[[ TEXT PROVIDED open ]]

\begin{Howard Lowndes}
> Well, setting TCP_NODELAY in telnet certainly improved things and got rid
> of the 200 ms delay between packets, but I still have a problem in that
> the packets are still going:
>
> DATA1 -> ACK1 -> DATA2 -> ACK2 ...
>
> only now the delay is only the length of the circuit latency, which is
> still occasionally causing a problem at the far end.
>
> My understanding of TCP is that there is the ability to window packets up
> to the window byte limit so that in effect I could have:
>
> DATA1 -> DATA2 -> ACK1 -> ACK2 ...
>
> So why is this not happening, or am I misunderstanding here?
what you want is a nagle algorithm ;)
tcp will send whatever was given to it in a single write(2) as soon as
possible. the linux telnet client that you are using must be doing
something like:
while((c = getchar()) != EOF)
write(socket, &c, 1); /* yes, i know c is really an int */
so only single characters are ever written.
if you want to combine the writes on your end, you either need to turn
on nagle (will not *always* combine them they way you want - as you
know) or hack the telnet code to write more than one character at
once.
(TCP_CORK is another way of combining the writes. but i didn't want to
explain that here. see tcp(7). note that "this option cannot be
combined with TCP_NODELAY".)
just keep in mind that its your telnet *servers* that aren't behaving
correctly. to expect sequential key presses to always arrive in the
same packet is pretty unreasonable, given all the things that could
happen along the way.

[[ TEXT PROVIDED closed ]]

WORK ORDER —
According to the email exchange about telnet and TCP_NODELAY, how long was the delay between packets that setting TCP_NODELAY got rid of?

[[ GIVEN DATA open ]]

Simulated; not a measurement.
{"formula": "SrBiMn2O6", "space_group": "I4mm", "property": "optical response and colour of a metal", "method": {"name": "r²SCAN+U (U = 1.7 eV on Mn)", "program": "dft", "known_error": "In our tests on 21 metals, its reflectance near 633 nm missed the measured one by 4 percentage points in the median, but by 19 to 28 in copper, TiN and AuAl₂, and in an earlier test by 38 in VN."}, "notes": ["The spectrum is that of independent particles, without local fields or spin–orbit coupling. The free electrons' damping isn't calculated, but taken as 0.1 eV. The transitions between bands are smeared by 0.1 eV, and their lifetimes, which would smooth peaks and dips, are left out.", "A reflectance is a flat surface's at normal incidence, and the colour is that of its mirror reflection in daylight. They and ε are means over polarisations. The film is free-standing and has that mean ε, and the sunlight is AM1.5G. The sphere is far smaller than the wavelength, and a value for a range is a mean over photon energy. The dip is the lowest clear local minimum from 390 to 750 nm, and its place is only rough.", "These are the figures of the magnetic order that is given, and can change much with that order. The plasma energy and colour can be far off if the moments are false.", "The lowest plasmon is taken as the first energy at which ε₁ rises through zero with an ε₂ under 2, or under 5 if that zero is sharp. The strongest peak of energy loss can lie far higher. Over 8 eV ε₁ often grazes zero, so the plasmon can be many eV wide, and another zero could have counted. Its energy hasn't been tested against measurement.", "The remaining notes are on the crystal's structure and ground state.", "r²SCAN+U can choose the wrong magnetic order, or give one to a crystal that really has none."], "caution": "The crystal's structure or ground state is in some doubt; see the notes after the results.", "values": {"unscreened_plasma_energy_of_free_electrons_eV": 3.39, "least_unscreened_plasma_energy_over_polarisations_eV": 3.3, "polarisation_of_plasmon_and_onset": "none, as they are those of the mean ε", "lowest_plasmon_eV": 11.02, "interband_onset_eV": null, "reflectance_percent": {"450 nm": 12, "550 nm": 11, "633 nm": 22, "650 nm": 22}, "permittivity_at_633_nm": {"ε1": 1.6, "ε2": 3.8}, "dip_in_reflectance": {"wavelength_nm": 520, "reflectance_percent": 9}, "interband_ε2": {"0.5 eV": 3.4, "0.75 eV": 3.3, "1 eV": 3.1, "1.25 eV": 3.0, "1.5 eV": 3.1, "2 eV": 3.5, "3 eV": 1.1, "5 eV": 8.2}, "colour_CIELAB": {"L*": 43, "a*": 18, "b*": 5, "C*": 19}, "sunlight_absorbed_by_an_opaque_piece_percent": 70, "daylight_through_a_10_nm_film_percent": 79, "width_of_hyperbolic_range_eV": 0.0, "absorption_of_a_small_sphere_in_water_um2_per_um3": {"400 to 700 nm": 12, "700 to 1350 nm": 20}, "mean_interband_ε2_from_800_to_2500_nm": 3.1}, "structure": {"cell": {"a": 5.478, "c": 7.803}, "sites": [["Sr", "2a", 0, 0, 0], ["Bi", "2a", 0, 0, 0.4555], ["Mn", "4b", 0, 0.5, 0.2567], ["O", "4b", 0, 0.5, 0.0129], ["O", "8c", 0.238, 0.238, 0.2738]], "relaxed_in": "r²SCAN+U (U = 1.7 eV on Mn)", "starting_structure": "a calculated one from the Materials Project"}, "ground_state": {"method": "r²SCAN+U", "program": "dft", "energy_above_hull_meV_per_atom": 18, "magnetic_order": "ferromagnetic"}, "notes_on_the_results": {"notes": ["The free electrons' plasma energy is 3.39 eV (3.3 across c and 3.6 along c). The mean ε₁ first rises through zero at 1.34 eV, but with an ε₂ of 3.4 that is too damped to count as a plasmon. With such a loss a zero counts only if its width is under a fifth of its energy, and this one's width is 0.70 eV. The lowest zero that is sharp, or has little loss, is the plasmon at 11.02 eV.", "Up to 8 eV, the mean ε₂ of the transitions between bands has local peaks of 3.9 at 1.8 eV and 9.7 at 4.8 eV. It is already over 1 at 0.3 eV, the lowest energy that is looked at, so no onset is given. A clear window, in which it stays under 1 just above the plasmon, is looked for only where the plasmon lies under 5 eV.", "At 633 nm, depending on the polarisation, it reflects 19% across c and 28% along c, a contrast of 9 points.", "Between 0.5 and 5 eV, a small sphere of it in water absorbs with its most prominent peak at 1.10 eV, where its cross-section for each volume is 28 μm² per μm³ and ε is −2.3 + 3.6i for the polarisation that absorbs most. By 5 eV that cross-section has risen further, to 39. The sphere's plasmon needs ε₁ near −3.5 and a small ε₂.", "From 1.31 eV to 1.42 eV, ε₁ is negative for one polarisation and positive for another, and that is the widest of several such stretches. But to count as hyperbolic it has to be larger in size than ε₂ in both, and no such range is 0.05 eV wide. Within that stretch it comes nearest at 1.36 eV, where ε is 0.54 + 3.1i across c and −0.59 + 3.9i along c.", "The remaining notes are on the crystal's structure and ground state.", "The crystal's relaxation began in space group C2 with 10 atoms in the primitive cell, and ended within 0.03 Å of the higher symmetry of space group I4mm.", "Another structure of this formula, one from the Materials Project in space group Cm, lies 7 meV per atom below the crystal.", "The crystal comes out as a metal with its U, which suits insulators: a U favours moments, and an order of charges or orbitals that would open a gap can be missed."]}, "run_times": {"this_property": ["r²SCAN+U single point with independent-particle optics (10 atoms, 9×9×9 k-mesh, 104 bands, k·p interpolation between the k-points, spin-polarised): 98 s on 4 vCPUs (AMD EPYC)."]}}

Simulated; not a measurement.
{"formula": "CoNpF6", "space_group": "C2/m", "property": "effective masses", "method": {"name": "r²SCAN+U without spin–orbit coupling or phonons, as the bare bands' conductivity masses, averaged over each edge's carriers at 300 K", "program": "The DFT code and BoltzTraP2 26.3.1"}, "notes": ["A carrier's mass is the harmonic mean over directions.", "The distance to the next band is the least at one k-point, among the states within 0.1 eV of the edge.", "The moments are held in their order, which a real crystal may have lost at 300 K. Another order, even of nearly the same energy, can halve or double a heavy mass.", "Values are capped at 50 mₑ. A heavier mass is only rough, and the interpolation's noise can make it far too light.", "These masses can depend strongly on the U, and with the same U two codes differed by a quarter in one of our tests. Real carriers in such a crystal may hop as small polarons, which are left out.", "In reality an actinide's 5f bands are much changed by spin–orbit coupling and by correlation, which are left out, so the figures for any edge that is made of them are only a rough guide.", "The remaining notes are on the crystal's structure and ground state.", "A partly filled 5f shell has several states in r²SCAN, and a calculation can end in one that is up to 0.1 eV per atom above the lowest, with another gap and another ranking of the magnetic orders. An order of the 5f electrons can distort a crystal far more here than it really does: in our tests it strained a cubic one by 3.5%.", "The ground state's moments on neptunium are the spins alone, without the orbital moments that spin–orbit coupling brings. The real moments on neptunium, and their order, may be quite different, or they may vanish.", "r²SCAN puts the filled 5f levels of neptunium too high and the empty ones too low, so the real gap may be much wider than r²SCAN's, as it was by 1.5 to 2 eV in our tests of three dioxides.", "With spin–orbit coupling a gap in r²SCAN+U is usually too narrow, so it needn't be nearer the real one than the gap without.", "r²SCAN+U can choose the wrong magnetic order, or give one to a crystal that really has none."], "caution": "Some of these results are doubtful; see the notes after them.", "structure": {"cell": {"a": 9.812, "b": 5.966, "c": 5.687, "beta": 124.62}, "sites": [["Co", "2a", 0, 0, 0], ["Np", "2d", 0, 0.5, 0.5], ["F", "4i", 0.24, 0, 0.3453], ["F", "8j", 0.0496, 0.2429, 0.8095]], "relaxed_in": "r²SCAN+U (U = 2.3 eV on Co)", "starting_structure": "a calculated one from the Alexandria database"}, "values": {"electron_mass_mₑ": "over 50", "electron_masses_by_direction_mₑ": {"along b": "over 50", "normal to the bc plane": "over 50", "along c": "over 50"}, "electron_density_of_states_mass_mₑ": 41, "effective_density_of_conduction_states_at_300_K_per_cm3": 6.6e+21, "distance_to_the_next_conduction_band_of_its_spin_eV": 0.13, "hole_mass_mₑ": 48, "hole_masses_by_direction_mₑ": {"normal to the bc plane": 28, "along b": "over 50", "along c": "over 50"}, "hole_density_of_states_mass_mₑ": 31, "effective_density_of_valence_states_at_300_K_per_cm3": 4.3e+21, "distance_to_the_next_valence_band_of_its_spin_eV": 0.0}, "ground_state": {"method": "r²SCAN+U", "program": "dft", "energy_above_hull_meV_per_atom": 47, "magnetic_order": "antiferromagnetic", "kind_of_order_is_decided_in_this_method": false}, "notes_on_the_results": {"notes": ["Electrons: 1500 mₑ along b, 2700 normal to the bc plane and 14000 along c, with a harmonic mean of 2700. Their density-of-states mass, with all bands and valleys, is 40.9 mₑ. At the edge's own wavevector, the next band of its spin lies 0.13 eV higher. Among the states within 0.1 eV of the edge, that vertical distance is no smaller.", "Holes: 27.8 mₑ normal to the bc plane, 70 along b and 78 along c, with a harmonic mean of 47.6. Their density-of-states mass, with all bands and valleys, is 30.8 mₑ. Two bands of one spin meet at the edge, to within 5 meV.", "The gap of these bands, 2.05 eV, is well under HSE06's, 3.73, so their edges may be other states than the real ones, or have other shapes.", "The magnetic cell is twice as large as the crystal's primitive cell. That folds the bands, so the next band can be the same one, brought from another wavevector.", "A check of the slopes at some points suggests that the interpolation makes the electrons about 11% too heavy.", "The remaining notes are on the crystal's structure and ground state.", "The crystal's relaxation began in space group Fm-3m with 8 atoms in the primitive cell, and didn't keep that symmetry.", "The magnetic order is undecided, since the states that were compared may fill their orbitals differently."], "on_the_method": {"known_error": "We have no test on magnets or on bands as narrow as its electrons' and holes', whose masses depend strongly on the functional and the U, and whose real carriers often hop as small polarons."}}, "run_times": {"this_property": ["r²SCAN+U single point with band energies, 6 runs (16 atoms, 140 k-points, spin-polarised): from 50 s (bands at 63 k-points) to 2.8 min (bands at 113 k-points) on 16 vCPUs, summing to 9.5 min.", "BoltzTraP2, band interpolation and Boltzmann transport (16 atoms, 16 bands, 136 irreducible k-points): 7 s on 4 vCPUs (AMD EPYC).", "Together these used 2.5 vCPU-hours."]}}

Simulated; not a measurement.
{"formula": "W2MoSe6", "space_group": "P-6m2", "property": "point defect", "of": {"defect": "F on Se's site", "site": ["Se", "2g", 0, 0, 0.0817]}, "method": {"name": "HSE06 supercell at one k-point, with the atoms held where r²SCAN+rVV10 left them after a search in PBEsol, and corrected for its size", "program": "VASP 6.6.1, with our DFT code for the band gap and the permittivities, and pydefect 0.10.1 for the correction"}, "notes": ["Only the nearest neighbours are listed, so longer bonds may be left out.", "The remaining notes are on the crystal's structure and ground state.", "The gap in r²SCAN+rVV10 is typically 20 to 30% too narrow, by our tests."], "caution": "Some of these results are doubtful; see the notes after them.", "structure": {"cell": {"a": 3.301, "c": 20.302}, "sites": [["W", "2g", 0, 0, 0.3232], ["Mo", "1c", "1/3", "2/3", 0], ["Se", "2g", 0, 0, 0.0817], ["Se", "2h", "1/3", "2/3", 0.2412], ["Se", "2h", "1/3", "2/3", 0.4052]], "relaxed_in": "r²SCAN+rVV10", "starting_structure": "a calculated one from the Alexandria database"}, "values": {"host_band_gap_eV": 1.53, "stable_charges": [1, 0, -1], "transition_levels": [{"charges": "+1/0", "above_valence_band_eV": 0.54, "below_conduction_band_eV": 0.99}, {"charges": "0/-1", "above_valence_band_eV": 1.53, "below_conduction_band_eV": 0.01}]}, "ground_state": {"method": "r²SCAN+rVV10", "program": "our DFT code", "energy_above_hull_meV_per_atom": 11, "magnetic_order": "none"}, "notes_on_the_results": {"notes": ["Charges from +1 to −1 were calculated, in a supercell of 81 atoms whose images lie 9.9 Å apart. There, at one mean-value k-point, away from Γ, VASP relaxed twelve defect structures with PBEsol, and then, with r²SCAN+rVV10, the best at each charge that the defect held. A relaxation stops, often at its first step in the second functional, once it is predicted to gain under 4 meV more in the first or 8 meV in the second, and that gain is counted. One that runs out of steps may have up to 50 meV left. The size correction (after Kumagai and Oba) uses a static permittivity of 5.6 to 14.7 by axis. Of three sites it is on the one that is lowest at a charge of +1, by 0.15 and 0.21 eV in PBEsol. Its other charges were started only there, and on another site its levels may differ.", "VASP then ran HSE06 on three of the defect's structures and on the perfect cell, with the atoms held. Those are the states that were stable in r²SCAN or might become so, and the hybrid hasn't tested any other charge. The valence-band top is the perfect cell's highest level, moved by r²SCAN's step from its k-point to the true top, and the gap of 1.5 eV is HSE06's by our DFT code. These values leave out spin–orbit coupling, which narrows the ground state's gap by 0.08 eV.", "As the Fermi level rises through the gap, the defect's charge goes from +1 to 0, then −1. (+1/0) lies 0.54 eV above the valence-band top and 0.99 eV below the conduction-band bottom. (0/−1) lies 1.53 eV above the valence-band top and 0.01 eV below the conduction-band bottom.", "Counting from the valence-band top, the study from r²SCAN+rVV10's energies, in the same gap, has (+1/0) at 0.66 eV; (0/−1) at 1.39 eV. Not all of that study's levels are settled.", "At a charge of +1, it has 3 Mo at 2.22 Å, where Se had 3 Mo at 2.53 Å, and lies 0.5 Å off the site. At a charge of 0, with one unpaired electron and 76% of the atoms' spin on one Mo, it has 3 Mo at 2.16 to 2.73 Å, where Se had 3 Mo at 2.53 Å, and lies 0.5 Å off the site. At a charge of −1, it has 2 Mo at 2.17 Å, where Se had 3 Mo at 2.53 Å (of which 1 Mo is now 2.98 Å away), and lies 0.5 Å off the site.", "The level (0/−1) lies so near the conduction-band bottom that the charge −1 may not be stable.", "The remaining notes are on the crystal's structure and ground state.", "The crystal lies 11 meV per atom above another structure of this formula, one from our own calculations in space group Cmcm."], "on_the_method": {"known_error": "Twenty donors' levels were 0.13 eV from measured ones on average, but the eight deeper than 0.1 eV were 0.3 off and the worst 1.2."}}, "run_times": {"this_property": ["Our DFT code, r²SCAN single point, 2 runs (9 atoms): 13 s (98 k-points) and 17 s (242 k-points) on 4 vCPUs (AMD EPYC).", "Our DFT code, r²SCAN single point with band energies, 2 runs (9 atoms, 98 k-points): 18 s (bands at 23 k-points) and 23 s (bands at 47 k-points) on 4 vCPUs (AMD EPYC).", "Our DFT code, HSE06 single point with band energies (9 atoms, 128 k-points, bands at 3 k-points): 95 s on 16 vCPUs (Intel Xeon).", "Our DFT code, r²SCAN single point with band energies (9 atoms, 162 k-points, bands at 4 k-points): 18 s on 4 vCPUs (Intel Xeon).", "Our DFT code, r²SCAN DFPT Γ-point phonons, permittivity and Born charges with their ground state (9 atoms, 200 k-points, further k-points of its own for the field's response): 99 s on 16 vCPUs (Intel Xeon).", "pydefect, finite-size charge corrections, 13 runs: 2 to 5 s each on 4 vCPUs, summing to 33 s.", "Its runs, timed or not, include those on the perfect crystal, and the semilocal search for the defect's structures."]}}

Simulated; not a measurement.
{"fragment": "CH3C(CH3)N", "formula": "C3H6N", "face": "Cu(111)", "about": "Part of a network of reactions for the thermal atomic layer deposition of Cu on itself. The slab was cut from the crystal at rev-vdW-DF2's lattice (a = 3.608 Å), and is 6.2 Å thick, with its lowest 50% of atoms held. In rev-vdW-DF2's tests of this slab with Cl, CO and an adatom, a finer k-mesh than the energies' moved an energy of adsorption by up to 0.02 eV (1.4%), a wider cell (where the site was the same) by 0.03 eV (2.2%), and more held layers by 0.04 eV (3.0%), where the percentages are of those energies' mean size.", "method": "Plane-wave PAW DFT. rev-vdW-DF2 made the structures and vibrations, from starts that learned potentials proposed, and r²SCAN+rVV10, optB88-vdW and RPBE are single points on those structures. optB88-vdW is close kin to rev-vdW-DF2, so their agreement shows little, and RPBE has no dispersion, so it binds large fragments too weakly. A star marks what is adsorbed. Each fragment is alone in its cell on a clean face, where a film that grows is crowded and rough. Energies are electronic, with no zero-point energy unless they say so. The slab is Cu64, with its lowest 32 atoms held, in a cell of 0.90 nm² by 22.5 Å, with a dipole correction. Its k-mesh is 2×2 shifted for structures and 4×4 shifted for energies, which are extrapolated from a Gaussian smearing of 0.2 eV. Each energy had a search for lower electronic states. rev-vdW-DF2's also tested for a magnet, and the other methods have spin only where it found one. Free molecules and solids were relaxed in rev-vdW-DF2 too, in cells and meshes of their own, and each method has one cutoff for them and the slab. Atoms count as bonded within 1.22 times the sum of their covalent radii plus 0.1 Å, and hollows of different stacking aren't told apart.", "search": "The learned potential PET-MAD relaxed 112 starts, which were made by docking it at random sites. It then tried 64 changes to the lowest. Another learned potential relaxed 144 more starts. DFT relaxed 3 of the proposed structures.", "known_errors": ["Against 9 binding energies of H, O and small molecules on Ru, Rh and Ir, derived from measurements, the mean absolute error was 0.33 eV (29% of the mean size) in rev-vdW-DF2, 0.49 (43%) in r²SCAN+rVV10, 0.33 (29%) in optB88-vdW and 0.29 (25%) in RPBE. In rev-vdW-DF2, all of them were too strong. RPBE's error is mostly that of NH₃ and two alkanes, which it binds too weakly or not at all. In rev-vdW-DF2, 7 differences between them of over 0.2 eV (0.61 on average) were 25% off, and 100% had the right sign. So rev-vdW-DF2 missed our pass mark (0.2 eV and 25%, with differences under 50% off and 85% right in sign). Trends between faces are barely tested. No measured case had a halogen, a precursor or a large ligand, or was on Mo or a compound.", "A random 75 early fragments were searched again, about three times as hard and from another seed. In rev-vdW-DF2 that found a state over 0.1 eV lower (3% of a mean formation energy) in 6 of them, by at most 0.8 eV. The larger ones among them had had about 50 to 65 starts on PET-MAD, where later ones have 112."], "formation_energy_eV": {"reaction": "3 CH4(g) + NH3(g) → CH3C(CH3)N* + 4.5 H2(g)", "rev-vdW-DF2": 2.56, "r²SCAN+rVV10": 2.69, "optB88-vdW": 2.47, "RPBE": 3.83, "range": "1.36 eV, 47% of their mean size (0.22 eV without RPBE)", "signs": "agree"}, "in_rev-vdW-DF2": {"bonded": "N to 3 Cu", "bonds_to_the_slab_Å": {"N10–Cu(s)": [1.94, 1.94, 2.12]}, "own_bonds_Å": {"C1–C5": 1.5, "C5–C6": 1.5, "C5–N10": 1.29}, "bader_charge_e": -0.44, "bader_charges_e": {"C1": 0.01, "C5": 0.66, "C6": 0.01, "N10": -1.24}, "work_function_eV": {"clean": 5.02, "with_it": 4.0}, "d_band_centre_of_the_bonded_atoms_when_clean_eV": -2.44, "largest_move_of_a_slab_atom_Å": 0.11, "wavenumbers_cm-1": "33 58 73 82 102 207 212 242 421 450 597 818 888 911 1048 1053 1201 1335 1341 1401 1407 1414 1422 1552 2919 2924 2976 2979 3015 3023", "poses_and_their_eV_above_it_on_the_structures_mesh": [["N to 3 Cu", 0.0], ["N to 3 Cu", 0.05]], "structure_Å": "C1 0.00 0.00 3.35; H2 0.85 -0.31 3.99; H3 0.35 0.79 2.67; H4 -0.78 0.40 4.02; C5 -0.51 -1.19 2.58; C6 -1.31 -2.20 3.36; H7 -0.74 -2.54 4.24; H8 -1.56 -3.06 2.73; H9 -2.24 -1.74 3.73; N10 -0.24 -1.34 1.33; Cu(s) 0.94 -0.45 0.07; Cu(s) -0.42 -2.81 0.07; Cu(s) -1.70 -0.50 0.04"}, "run_times": ["a search for a fragment's poses with the learned potential PET-MAD (74 atoms): 951 s on 16 vCPUs (Intel Xeon).", "relaxations with a learned potential, and not DFT (74 atoms): 31 s on one shared H100.", "rev-vdW-DF2 relaxation of a slab, 4 runs (64 to 74 atoms): 33 to 221 s each on 16 vCPUs (AMD EPYC, Intel Xeon).", "rev-vdW-DF2 single point on a slab, with a search for lower electronic states, 3 runs (64 to 74 atoms): 61 to 458 s each on 16 vCPUs (AMD EPYC, Intel Xeon).", "r²SCAN+rVV10 single point on a slab, with a search for lower electronic states, 2 runs (64 to 74 atoms): 156 to 251 s each on 16 vCPUs (AMD EPYC, Intel Xeon).", "optB88-vdW single point on a slab, with a search for lower electronic states, 2 runs (64 to 74 atoms): 51 to 54 s each on 16 vCPUs (AMD EPYC).", "RPBE single point on a slab, with a search for lower electronic states, 2 runs (64 to 74 atoms): 42 to 97 s each on 16 vCPUs (AMD EPYC, Intel Xeon).", "rev-vdW-DF2 force constants of an adsorbate by finite differences in the DFT code, 2 runs (74 atoms): 403 to 434 s each on 16 vCPUs (AMD EPYC)."]}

[[ GIVEN DATA closed ]]

RESPONSE TO THE TASK —
200 ms